JSON extractor

Extractor module provides circuits to generate proofs of arbitrary values in a JSON file. To achieve this, proof generation is broken into following components:

parser: state parser based on a stack machine
interpreter: high-level interpretation of JSON state
codegen: extractor circuit generation
extractor: extracting value for a specific key inside a JSON

Parser

Parser is divided into three files:

Language: JSON language syntax
Parser: initialises the parser and parse individual bytes
Machine: stack machine responsible for updating state

State of JSON parser consists of:

stack with a maximum MAX_STACK_HEIGHT argument
parsing_string
parsing_number

Let's take a simple example: { "k": "v" }. Parser initialises the stack with [0, 0] and starts iterating through each byte one-by-one.

## EXERCISE AIM
According to the text on the JSON extractor, which component handles extractor circuit generation, please?

## MATERIAL SHOWN
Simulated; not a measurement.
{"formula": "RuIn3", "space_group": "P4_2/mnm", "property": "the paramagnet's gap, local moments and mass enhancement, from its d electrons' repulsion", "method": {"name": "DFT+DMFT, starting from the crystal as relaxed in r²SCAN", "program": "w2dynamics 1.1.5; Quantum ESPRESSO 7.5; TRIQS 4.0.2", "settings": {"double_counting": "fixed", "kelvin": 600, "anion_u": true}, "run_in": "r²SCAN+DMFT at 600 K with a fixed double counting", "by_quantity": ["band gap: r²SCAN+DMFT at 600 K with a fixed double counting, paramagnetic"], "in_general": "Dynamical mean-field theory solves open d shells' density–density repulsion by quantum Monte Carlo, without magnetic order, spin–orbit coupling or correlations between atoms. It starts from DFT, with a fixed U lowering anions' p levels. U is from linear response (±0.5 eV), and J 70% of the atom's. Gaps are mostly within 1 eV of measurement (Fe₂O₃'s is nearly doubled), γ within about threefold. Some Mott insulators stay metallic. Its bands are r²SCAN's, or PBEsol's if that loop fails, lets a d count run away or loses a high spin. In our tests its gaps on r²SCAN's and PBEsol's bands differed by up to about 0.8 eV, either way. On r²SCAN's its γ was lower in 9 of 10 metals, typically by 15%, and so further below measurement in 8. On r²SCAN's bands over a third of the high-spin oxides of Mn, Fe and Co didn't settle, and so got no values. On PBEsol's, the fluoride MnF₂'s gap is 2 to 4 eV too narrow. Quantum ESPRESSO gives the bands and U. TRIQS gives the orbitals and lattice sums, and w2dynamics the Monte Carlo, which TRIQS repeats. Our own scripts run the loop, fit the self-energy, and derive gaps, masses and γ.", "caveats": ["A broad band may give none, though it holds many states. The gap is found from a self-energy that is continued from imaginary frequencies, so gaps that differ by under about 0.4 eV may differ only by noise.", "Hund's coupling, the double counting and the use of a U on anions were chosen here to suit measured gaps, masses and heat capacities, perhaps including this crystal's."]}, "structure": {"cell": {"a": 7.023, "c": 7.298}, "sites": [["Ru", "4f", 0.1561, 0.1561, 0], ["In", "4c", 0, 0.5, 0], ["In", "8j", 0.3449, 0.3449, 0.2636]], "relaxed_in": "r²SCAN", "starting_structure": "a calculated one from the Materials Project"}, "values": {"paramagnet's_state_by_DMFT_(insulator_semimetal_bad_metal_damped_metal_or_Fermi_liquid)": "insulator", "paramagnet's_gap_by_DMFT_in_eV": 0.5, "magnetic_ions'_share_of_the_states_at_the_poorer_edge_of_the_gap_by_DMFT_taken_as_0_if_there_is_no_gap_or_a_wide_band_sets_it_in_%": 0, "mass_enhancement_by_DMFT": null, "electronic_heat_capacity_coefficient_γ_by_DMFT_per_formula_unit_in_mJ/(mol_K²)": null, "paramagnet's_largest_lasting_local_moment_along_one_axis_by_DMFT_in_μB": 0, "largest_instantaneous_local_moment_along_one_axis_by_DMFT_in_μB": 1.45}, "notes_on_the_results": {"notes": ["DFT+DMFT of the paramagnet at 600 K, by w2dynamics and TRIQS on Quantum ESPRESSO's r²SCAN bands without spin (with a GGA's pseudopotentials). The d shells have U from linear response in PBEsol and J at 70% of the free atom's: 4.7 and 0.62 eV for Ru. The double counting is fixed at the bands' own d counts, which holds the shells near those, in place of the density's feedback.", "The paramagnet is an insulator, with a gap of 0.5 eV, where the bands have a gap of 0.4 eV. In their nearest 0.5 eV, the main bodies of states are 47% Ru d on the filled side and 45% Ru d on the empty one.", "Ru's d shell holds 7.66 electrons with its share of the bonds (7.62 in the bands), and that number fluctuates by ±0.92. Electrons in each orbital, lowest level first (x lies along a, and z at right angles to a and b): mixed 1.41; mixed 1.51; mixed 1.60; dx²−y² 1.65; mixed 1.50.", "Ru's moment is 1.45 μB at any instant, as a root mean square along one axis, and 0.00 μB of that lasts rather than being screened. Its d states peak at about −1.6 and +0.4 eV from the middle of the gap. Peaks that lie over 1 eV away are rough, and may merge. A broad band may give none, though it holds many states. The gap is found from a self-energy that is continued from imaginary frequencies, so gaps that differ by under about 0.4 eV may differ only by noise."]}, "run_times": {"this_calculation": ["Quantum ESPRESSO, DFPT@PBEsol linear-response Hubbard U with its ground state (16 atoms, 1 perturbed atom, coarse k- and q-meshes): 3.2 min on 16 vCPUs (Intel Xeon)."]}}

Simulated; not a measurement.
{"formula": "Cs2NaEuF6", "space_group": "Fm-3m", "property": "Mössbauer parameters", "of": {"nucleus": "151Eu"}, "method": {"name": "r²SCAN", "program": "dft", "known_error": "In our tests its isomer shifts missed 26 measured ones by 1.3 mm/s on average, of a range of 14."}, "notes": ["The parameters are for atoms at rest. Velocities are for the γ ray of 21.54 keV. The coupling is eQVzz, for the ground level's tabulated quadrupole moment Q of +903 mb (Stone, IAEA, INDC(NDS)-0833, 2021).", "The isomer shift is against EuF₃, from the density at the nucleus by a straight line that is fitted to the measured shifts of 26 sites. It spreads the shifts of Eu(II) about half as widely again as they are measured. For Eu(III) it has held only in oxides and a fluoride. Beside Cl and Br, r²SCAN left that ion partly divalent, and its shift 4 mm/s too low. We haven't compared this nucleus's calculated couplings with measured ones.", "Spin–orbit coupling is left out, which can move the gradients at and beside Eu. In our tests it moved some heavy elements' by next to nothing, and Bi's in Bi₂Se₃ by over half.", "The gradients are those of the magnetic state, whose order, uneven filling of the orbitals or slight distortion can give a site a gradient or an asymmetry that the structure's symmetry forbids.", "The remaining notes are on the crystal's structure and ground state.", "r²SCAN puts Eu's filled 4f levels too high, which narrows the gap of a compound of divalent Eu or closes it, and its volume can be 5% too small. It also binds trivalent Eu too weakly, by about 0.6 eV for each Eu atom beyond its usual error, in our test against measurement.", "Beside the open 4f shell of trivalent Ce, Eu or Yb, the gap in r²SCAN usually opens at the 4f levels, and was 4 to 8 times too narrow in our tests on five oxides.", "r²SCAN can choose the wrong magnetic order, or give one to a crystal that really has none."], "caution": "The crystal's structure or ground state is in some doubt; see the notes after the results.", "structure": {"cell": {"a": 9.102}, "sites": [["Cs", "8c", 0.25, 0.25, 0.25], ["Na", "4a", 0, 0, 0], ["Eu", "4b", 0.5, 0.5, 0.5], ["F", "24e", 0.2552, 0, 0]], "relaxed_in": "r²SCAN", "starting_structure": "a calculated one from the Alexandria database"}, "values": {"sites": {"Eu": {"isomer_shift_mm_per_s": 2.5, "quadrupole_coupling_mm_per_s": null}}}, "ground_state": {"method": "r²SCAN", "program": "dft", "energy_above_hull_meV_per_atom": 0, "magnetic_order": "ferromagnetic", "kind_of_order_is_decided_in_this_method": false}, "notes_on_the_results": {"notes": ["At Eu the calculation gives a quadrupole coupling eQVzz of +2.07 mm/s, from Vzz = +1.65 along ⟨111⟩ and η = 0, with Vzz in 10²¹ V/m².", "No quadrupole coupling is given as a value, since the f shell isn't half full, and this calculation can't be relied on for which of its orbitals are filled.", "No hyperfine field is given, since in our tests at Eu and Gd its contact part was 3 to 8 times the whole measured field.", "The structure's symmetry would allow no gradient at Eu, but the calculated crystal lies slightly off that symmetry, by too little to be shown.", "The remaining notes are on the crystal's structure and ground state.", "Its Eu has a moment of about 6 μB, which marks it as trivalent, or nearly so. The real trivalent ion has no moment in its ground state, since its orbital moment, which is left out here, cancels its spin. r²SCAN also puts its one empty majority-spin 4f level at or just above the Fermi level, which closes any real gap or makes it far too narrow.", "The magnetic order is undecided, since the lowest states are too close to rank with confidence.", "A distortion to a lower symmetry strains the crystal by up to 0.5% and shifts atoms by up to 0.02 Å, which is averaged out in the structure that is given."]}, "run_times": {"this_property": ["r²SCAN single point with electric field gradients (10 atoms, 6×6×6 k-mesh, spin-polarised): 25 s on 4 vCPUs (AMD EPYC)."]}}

---

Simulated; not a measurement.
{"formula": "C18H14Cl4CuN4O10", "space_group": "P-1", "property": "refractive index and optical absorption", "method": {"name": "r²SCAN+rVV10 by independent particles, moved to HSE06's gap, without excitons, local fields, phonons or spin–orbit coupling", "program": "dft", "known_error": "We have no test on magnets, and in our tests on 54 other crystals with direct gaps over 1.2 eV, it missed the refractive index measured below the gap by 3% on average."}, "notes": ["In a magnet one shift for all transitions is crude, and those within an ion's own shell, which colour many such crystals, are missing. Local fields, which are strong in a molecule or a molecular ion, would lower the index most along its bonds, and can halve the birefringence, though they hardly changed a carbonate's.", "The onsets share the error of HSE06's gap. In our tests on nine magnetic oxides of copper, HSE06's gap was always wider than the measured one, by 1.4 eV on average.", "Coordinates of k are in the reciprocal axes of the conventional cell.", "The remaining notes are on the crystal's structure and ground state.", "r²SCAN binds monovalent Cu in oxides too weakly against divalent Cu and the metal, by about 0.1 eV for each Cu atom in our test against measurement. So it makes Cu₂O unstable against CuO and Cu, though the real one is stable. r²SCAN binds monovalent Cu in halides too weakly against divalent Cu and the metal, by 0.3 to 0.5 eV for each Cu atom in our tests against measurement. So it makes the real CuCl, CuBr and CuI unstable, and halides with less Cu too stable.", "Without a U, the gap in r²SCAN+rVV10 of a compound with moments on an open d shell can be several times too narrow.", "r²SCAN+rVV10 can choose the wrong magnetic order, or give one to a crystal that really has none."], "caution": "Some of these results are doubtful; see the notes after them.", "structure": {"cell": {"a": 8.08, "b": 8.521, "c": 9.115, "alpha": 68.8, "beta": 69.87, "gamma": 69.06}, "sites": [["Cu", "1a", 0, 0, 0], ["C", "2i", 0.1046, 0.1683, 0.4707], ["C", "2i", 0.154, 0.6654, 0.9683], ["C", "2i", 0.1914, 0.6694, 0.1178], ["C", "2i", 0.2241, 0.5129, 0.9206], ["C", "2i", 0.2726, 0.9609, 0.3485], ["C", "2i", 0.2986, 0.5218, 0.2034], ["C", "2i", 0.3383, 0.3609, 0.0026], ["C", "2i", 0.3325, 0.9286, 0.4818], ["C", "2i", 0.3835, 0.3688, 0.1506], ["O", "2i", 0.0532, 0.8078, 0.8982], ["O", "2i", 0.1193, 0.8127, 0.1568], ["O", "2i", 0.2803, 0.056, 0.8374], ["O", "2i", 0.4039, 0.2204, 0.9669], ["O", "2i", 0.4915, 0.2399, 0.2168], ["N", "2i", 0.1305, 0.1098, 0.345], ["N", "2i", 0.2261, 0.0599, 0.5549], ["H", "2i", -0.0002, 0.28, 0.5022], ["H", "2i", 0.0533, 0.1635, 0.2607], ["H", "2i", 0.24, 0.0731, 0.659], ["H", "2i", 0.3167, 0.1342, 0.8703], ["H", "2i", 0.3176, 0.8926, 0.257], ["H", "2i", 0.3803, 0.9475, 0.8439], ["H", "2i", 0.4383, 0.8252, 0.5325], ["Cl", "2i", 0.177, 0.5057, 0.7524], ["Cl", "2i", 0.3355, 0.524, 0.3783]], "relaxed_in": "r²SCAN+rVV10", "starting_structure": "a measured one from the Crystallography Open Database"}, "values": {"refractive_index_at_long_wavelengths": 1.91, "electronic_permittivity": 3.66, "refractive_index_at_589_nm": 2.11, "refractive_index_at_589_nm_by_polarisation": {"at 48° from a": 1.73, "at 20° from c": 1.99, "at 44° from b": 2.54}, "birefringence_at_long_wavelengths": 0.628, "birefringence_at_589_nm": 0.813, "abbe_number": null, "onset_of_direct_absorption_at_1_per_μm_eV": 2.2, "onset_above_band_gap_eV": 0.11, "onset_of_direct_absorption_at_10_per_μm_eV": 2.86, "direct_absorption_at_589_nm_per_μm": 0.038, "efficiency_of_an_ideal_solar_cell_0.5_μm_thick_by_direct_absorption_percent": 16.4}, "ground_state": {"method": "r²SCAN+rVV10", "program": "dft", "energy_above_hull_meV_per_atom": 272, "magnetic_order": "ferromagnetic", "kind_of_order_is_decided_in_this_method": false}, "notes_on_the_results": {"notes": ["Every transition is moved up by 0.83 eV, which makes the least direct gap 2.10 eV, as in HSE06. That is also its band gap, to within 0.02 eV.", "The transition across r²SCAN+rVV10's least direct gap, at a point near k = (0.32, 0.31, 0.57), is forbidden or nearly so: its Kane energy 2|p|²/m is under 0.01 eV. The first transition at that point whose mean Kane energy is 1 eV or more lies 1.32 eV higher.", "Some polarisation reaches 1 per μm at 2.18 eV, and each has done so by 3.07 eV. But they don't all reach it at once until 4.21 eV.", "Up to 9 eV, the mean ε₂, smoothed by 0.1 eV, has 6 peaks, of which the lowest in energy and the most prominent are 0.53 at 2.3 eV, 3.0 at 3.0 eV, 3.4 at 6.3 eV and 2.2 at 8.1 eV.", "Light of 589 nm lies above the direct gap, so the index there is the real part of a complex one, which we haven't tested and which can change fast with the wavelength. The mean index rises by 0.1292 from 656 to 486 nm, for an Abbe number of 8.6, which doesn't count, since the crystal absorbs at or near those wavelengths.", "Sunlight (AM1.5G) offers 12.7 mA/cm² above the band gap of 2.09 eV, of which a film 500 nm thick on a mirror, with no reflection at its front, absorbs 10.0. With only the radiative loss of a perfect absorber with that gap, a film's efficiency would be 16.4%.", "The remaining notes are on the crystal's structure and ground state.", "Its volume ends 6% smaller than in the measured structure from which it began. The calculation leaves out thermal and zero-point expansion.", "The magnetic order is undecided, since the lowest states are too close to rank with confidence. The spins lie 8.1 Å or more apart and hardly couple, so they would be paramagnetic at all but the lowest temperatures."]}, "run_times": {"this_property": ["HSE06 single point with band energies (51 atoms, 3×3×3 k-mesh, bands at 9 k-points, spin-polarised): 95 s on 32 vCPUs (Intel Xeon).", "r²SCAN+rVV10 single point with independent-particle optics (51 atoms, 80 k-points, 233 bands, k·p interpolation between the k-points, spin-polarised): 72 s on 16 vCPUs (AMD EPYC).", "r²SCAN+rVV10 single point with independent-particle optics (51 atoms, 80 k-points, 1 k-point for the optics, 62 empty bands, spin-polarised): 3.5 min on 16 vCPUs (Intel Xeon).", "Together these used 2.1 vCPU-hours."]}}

* * *

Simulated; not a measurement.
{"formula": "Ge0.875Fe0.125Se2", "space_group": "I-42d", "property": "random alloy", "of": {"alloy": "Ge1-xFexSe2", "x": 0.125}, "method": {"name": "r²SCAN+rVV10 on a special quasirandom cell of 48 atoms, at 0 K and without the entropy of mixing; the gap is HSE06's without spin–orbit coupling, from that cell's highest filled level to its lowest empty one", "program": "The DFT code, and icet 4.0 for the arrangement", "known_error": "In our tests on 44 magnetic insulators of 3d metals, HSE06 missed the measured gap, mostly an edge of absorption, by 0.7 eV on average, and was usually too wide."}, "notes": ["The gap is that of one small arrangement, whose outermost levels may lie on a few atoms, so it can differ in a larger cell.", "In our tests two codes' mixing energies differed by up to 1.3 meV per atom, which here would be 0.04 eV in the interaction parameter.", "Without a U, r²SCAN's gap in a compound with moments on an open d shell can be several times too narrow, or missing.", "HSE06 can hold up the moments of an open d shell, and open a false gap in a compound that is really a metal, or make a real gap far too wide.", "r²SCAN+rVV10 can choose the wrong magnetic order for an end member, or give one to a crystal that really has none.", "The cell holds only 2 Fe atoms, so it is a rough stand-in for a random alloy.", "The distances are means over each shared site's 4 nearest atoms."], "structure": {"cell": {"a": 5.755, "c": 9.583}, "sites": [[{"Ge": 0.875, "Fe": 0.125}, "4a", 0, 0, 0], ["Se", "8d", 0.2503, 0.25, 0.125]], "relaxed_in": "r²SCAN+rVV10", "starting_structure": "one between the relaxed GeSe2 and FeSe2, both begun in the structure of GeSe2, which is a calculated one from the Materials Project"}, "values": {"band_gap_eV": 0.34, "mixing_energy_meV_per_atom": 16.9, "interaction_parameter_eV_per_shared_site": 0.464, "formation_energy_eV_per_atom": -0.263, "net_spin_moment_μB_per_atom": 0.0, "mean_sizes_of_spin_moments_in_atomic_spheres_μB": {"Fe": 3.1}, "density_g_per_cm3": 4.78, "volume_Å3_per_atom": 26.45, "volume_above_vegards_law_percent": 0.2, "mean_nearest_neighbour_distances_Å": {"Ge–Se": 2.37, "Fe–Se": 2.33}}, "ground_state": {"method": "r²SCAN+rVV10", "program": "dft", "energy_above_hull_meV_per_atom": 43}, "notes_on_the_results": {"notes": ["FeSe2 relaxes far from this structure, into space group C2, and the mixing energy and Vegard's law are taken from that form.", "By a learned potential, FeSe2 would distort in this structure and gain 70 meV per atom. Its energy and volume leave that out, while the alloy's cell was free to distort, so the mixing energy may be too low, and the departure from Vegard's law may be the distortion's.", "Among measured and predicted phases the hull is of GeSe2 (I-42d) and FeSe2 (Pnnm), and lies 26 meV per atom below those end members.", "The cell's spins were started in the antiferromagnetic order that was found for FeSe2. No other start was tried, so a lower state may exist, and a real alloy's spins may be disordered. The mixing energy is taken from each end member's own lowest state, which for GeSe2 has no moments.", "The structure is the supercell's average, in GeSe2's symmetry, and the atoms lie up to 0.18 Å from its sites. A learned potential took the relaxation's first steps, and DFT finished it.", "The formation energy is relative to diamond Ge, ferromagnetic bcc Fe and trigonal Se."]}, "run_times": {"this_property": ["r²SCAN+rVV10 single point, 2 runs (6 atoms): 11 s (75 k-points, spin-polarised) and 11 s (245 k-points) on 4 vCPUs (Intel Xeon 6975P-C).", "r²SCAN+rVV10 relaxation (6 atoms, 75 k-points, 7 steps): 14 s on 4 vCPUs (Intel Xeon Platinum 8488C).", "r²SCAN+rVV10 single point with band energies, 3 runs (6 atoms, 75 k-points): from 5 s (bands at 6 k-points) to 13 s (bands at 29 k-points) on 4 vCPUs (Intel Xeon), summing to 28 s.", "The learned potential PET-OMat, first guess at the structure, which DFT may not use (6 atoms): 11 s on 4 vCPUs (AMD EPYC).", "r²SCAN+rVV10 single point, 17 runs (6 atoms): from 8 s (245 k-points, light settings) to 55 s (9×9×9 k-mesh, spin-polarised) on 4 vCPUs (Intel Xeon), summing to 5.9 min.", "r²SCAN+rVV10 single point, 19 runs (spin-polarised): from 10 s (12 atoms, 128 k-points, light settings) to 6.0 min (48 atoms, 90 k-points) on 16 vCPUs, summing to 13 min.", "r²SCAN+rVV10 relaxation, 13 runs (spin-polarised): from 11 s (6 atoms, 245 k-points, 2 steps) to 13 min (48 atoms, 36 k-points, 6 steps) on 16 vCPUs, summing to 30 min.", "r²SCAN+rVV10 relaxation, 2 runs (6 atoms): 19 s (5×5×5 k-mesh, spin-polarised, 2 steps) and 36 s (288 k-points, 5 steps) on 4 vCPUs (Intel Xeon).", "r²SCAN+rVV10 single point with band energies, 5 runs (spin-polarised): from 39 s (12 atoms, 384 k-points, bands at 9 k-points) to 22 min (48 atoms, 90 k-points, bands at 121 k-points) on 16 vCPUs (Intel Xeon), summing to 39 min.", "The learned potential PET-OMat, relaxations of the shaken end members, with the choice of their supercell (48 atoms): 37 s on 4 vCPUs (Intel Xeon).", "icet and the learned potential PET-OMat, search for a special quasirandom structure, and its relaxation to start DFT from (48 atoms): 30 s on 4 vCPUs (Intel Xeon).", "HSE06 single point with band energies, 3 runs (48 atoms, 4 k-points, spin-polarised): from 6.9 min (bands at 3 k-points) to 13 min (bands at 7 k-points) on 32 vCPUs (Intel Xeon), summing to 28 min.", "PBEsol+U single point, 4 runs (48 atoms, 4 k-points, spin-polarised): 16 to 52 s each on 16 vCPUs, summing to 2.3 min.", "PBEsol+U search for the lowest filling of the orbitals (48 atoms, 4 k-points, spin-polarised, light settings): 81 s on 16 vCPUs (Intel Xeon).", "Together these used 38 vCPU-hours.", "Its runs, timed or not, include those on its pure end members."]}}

## ANSWER AREA
codegen